There is no excuse for kale juice.

Anonymous said...

I can honestly say that I liked kale long before it became the thing to do~ I just love greens of all sorts. I cook it in some olive oil with garlic and a splash of balsamic vinegar. We have it on the side with pasta dishes. The kale chips from the Co-Op were overpriced. I made one batch and said forget it. I do like the hard and crunchy kale and spinach chips that I bought at Publix in the deli~ they are a corn chip and quite tasty.

Laurie Evans said...

Yup, there's a Yankee candle that smells like bacon.,-bacon!/1264203

It's part of their "man candle" series.

Kerry said...

Your comments about dinosaur kale stalking children made me giggle. :)

cie said...

I hear you.
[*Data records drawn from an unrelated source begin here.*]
thoreaulite (SnTa2O6), -3% biaxial strain in the (010) plane by DFT (PBEsol) => harmonic average of the effective mass of holes over crystal directions 0.925 m_e, elastic strain energy 14.51 meV/atom, avg. in-plane stress (+ = tension) -6.109 GPa
C6H5NO3 in P21/m by rVV10 => harmonic average of the effective mass of holes over crystal directions 2.684 m_e
kesterite ZnCu2SiS4 by AM05 => harmonic average of the effective mass of holes over crystal directions 0.950 m_e
SnMnLi2Se4 in I-4, +3% biaxial strain in the (110) plane, other dimensions held by DFT (PBEsol) => harmonic average of the effective mass of holes over crystal directions 1.238 m_e, maximum spin magnetic moment on a single atom 4.157 μ_B, elastic strain energy 9.773 meV/atom, avg. in-plane stress (+ = tension) 2.068 GPa
Y3GaO6 in Cmc21 by LMBJ (remark: doubtful) => harmonic average of the effective mass of holes over crystal directions 2.333 m_e
spinel Ga2CdO4 in Fd-3m, at 4 GPa by OFR2 => harmonic average of the effective mass of holes over crystal directions 1.475 m_e
Zn4CdS2Se3 in R3m, -2.4% biaxial strain in the (0001) plane by DFT (r2SCAN) => harmonic average of the effective mass of holes over crystal directions 0.341 m_e, elastic strain energy 11.05 meV/atom, avg. in-plane stress (+ = tension) -3.244 GPa
CaCu2SiSe3Te in Amm2, Cm order with 41% unlike pairs by DFT (r2SCAN) => harmonic average of the effective mass of holes over crystal directions 0.481 m_e
SbNS2Cl6 in Immm by r²SCAN+D3(BJ) => harmonic average of the effective mass of holes over crystal directions 1.319 m_e
Zn4HgS2Se3 in R3m by vdW-DF-cx => harmonic average of the effective mass of holes over crystal directions 0.268 m_e
C6Cl4Te6Ru2 in C2/m, at 2 GPa by TASK => harmonic average of the effective mass of holes over crystal directions 1.074 m_e
HgN3 in P21/c, at 2 GPa by r²SCAN+D3(BJ) => harmonic average of the effective mass of holes over crystal directions 0.654 m_e
powellite (MoCaO4), +2.25% shear strain between [110] and [001] by WC (remark: doubtful) => harmonic average of the effective mass of holes over crystal directions 2.078 m_e
K2SCl4Br2 in I4/mmm by SCAN => harmonic average of the effective mass of holes over crystal directions 1.476 m_e
C4H10Cl2N10Zn in C2/c by r²SCAN+rVV10 (remark: doubtful) => harmonic average of the effective mass of holes over crystal directions 7.715 m_e
Zn2HgTe3 in Imm2 by DFT (PBEsol) => harmonic average of the effective mass of holes over crystal directions 0.097 m_e, G_VRH 20.17 GPa, Young's modulus E in the Hill approximation 53.02 GPa, Poisson's ratio (Hill) 0.314, polycrystalline longitudinal elastic wave velocity vl 3.358 km s⁻¹
CsO3Cl in R3m by DFT (PBEsol) => harmonic average of the effective mass of holes over crystal directions 2.988 m_e
AgSrTeBr in P4/nmm, on the lattice of SrAgTeCl by DFT (PBEsol) => harmonic average of the effective mass of holes over crystal directions 0.427 m_e, G_VRH 15.94 GPa, Young's modulus E in the Hill approximation 43.19 GPa, C11 85.45 GPa, C12 43.80 GPa
Zn2Sb2O7 in C2/m by AK13 => harmonic average of the effective mass of holes over crystal directions 3.198 m_e
Pb3SrPo4 in Pm-3m by DFT (r2SCAN) (remark: doubtful) => harmonic average of the effective mass of holes over crystal directions 0.140 m_e
Al7As4Sb3 in R3, +2.4% uniaxial strain along [0001], other dimensions held by DFT (r2SCAN) => harmonic average of the effective mass of holes over crystal directions 0.242 m_e, elastic strain energy 5.921 meV/atom, σ (uniaxial, tension positive) 3.050 GPa
rhombohedral Al4C3 in R-3m, +3.38% shear strain between [0001] and [11-20] by DFT (PBEsol) => harmonic average of the effective mass of holes over crystal directions 0.715 m_e, elastic strain energy 4.305 meV/atom, shear stress 3.551 GPa
C26H26I2N2S3 in P-1 by PBEsol+D3(BJ) => harmonic average of the effective mass of holes over crystal directions 4.770 m_e
SiO2 in Cc, +1.5% shear strain between [010] and [001] by DFT (r2SCAN) (remark: doubtful) => harmonic average of the effective mass of holes over crystal directions 2.396 m_e
C14H8N2 in P21 by rVV10 (remark: doubtful: two programs disagree under rVV10) => harmonic average of the effective mass of holes over crystal directions 2.806 m_e
Pb3HgS3Se in R3m by TASK => harmonic average of the effective mass of holes over crystal directions 0.526 m_e
Xe in Im-3m, at 2 GPa by TASK (remark: doubtful) => harmonic average of the effective mass of holes over crystal directions 1.212 m_e
AuAlS2 in P42/m by TASK (remark: doubtful) => harmonic average of the effective mass of holes over crystal directions 1.526 m_e
ZrICl in P-1 by rVV10 => harmonic average of the effective mass of holes over crystal directions 1.006 m_e, G_VRH 15.68 GPa, Young's modulus E in the Hill approximation 40.05 GPa, frequency of the highest optical mode at Γ in the computed cell 292.2 cm-1, total-energy difference E − E(ordered C2/m) 12.99 meV/atom, Poisson's ratio (Hill) 0.277
CaSn2Te3 in P-3m1 by DFT (r2SCAN) => harmonic average of the effective mass of holes over crystal directions 0.129 m_e
Al5N3O3 in Pmm2 by DFT (PBEsol) (remark: doubtful) => harmonic average of the effective mass of holes over crystal directions 2.357 m_e
AlAsO4 in C2221, -2% biaxial strain in the (001) plane by DFT (PBEsol) => harmonic average of the effective mass of holes over crystal directions 2.643 m_e, elastic strain energy 2.079 meV/atom, avg. in-plane stress (+ = tension) -0.776 GPa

I made kale chips and they were revolting. If I eat fried food it should be good and worth the calories.
As for the candles, if I want my house to smell like food I will cook.

Becca said...

Kale is kale, we grow it every year in our garden and we cook itl like spinach. The key to get it to taste like spinach is to add baking soda to it while it is boiling to take away the bitter :)

Anonymous said...

For me the only thing kale is good for is a plate decoration. You know, that big green leaf that they put my hamburger on top of at the restaurant to make it look like it's fancier than it really is.

Anonymous said...

I eat 3-4 bunches leafy greens per day. I blend them, juice them, and make salads. But I just tried kale for the first time and its disgusting. It ruined a perfectly good green smoothie. I just forced myself to drink half and now I'm nauseous from the taste. The rest is going in the garbage.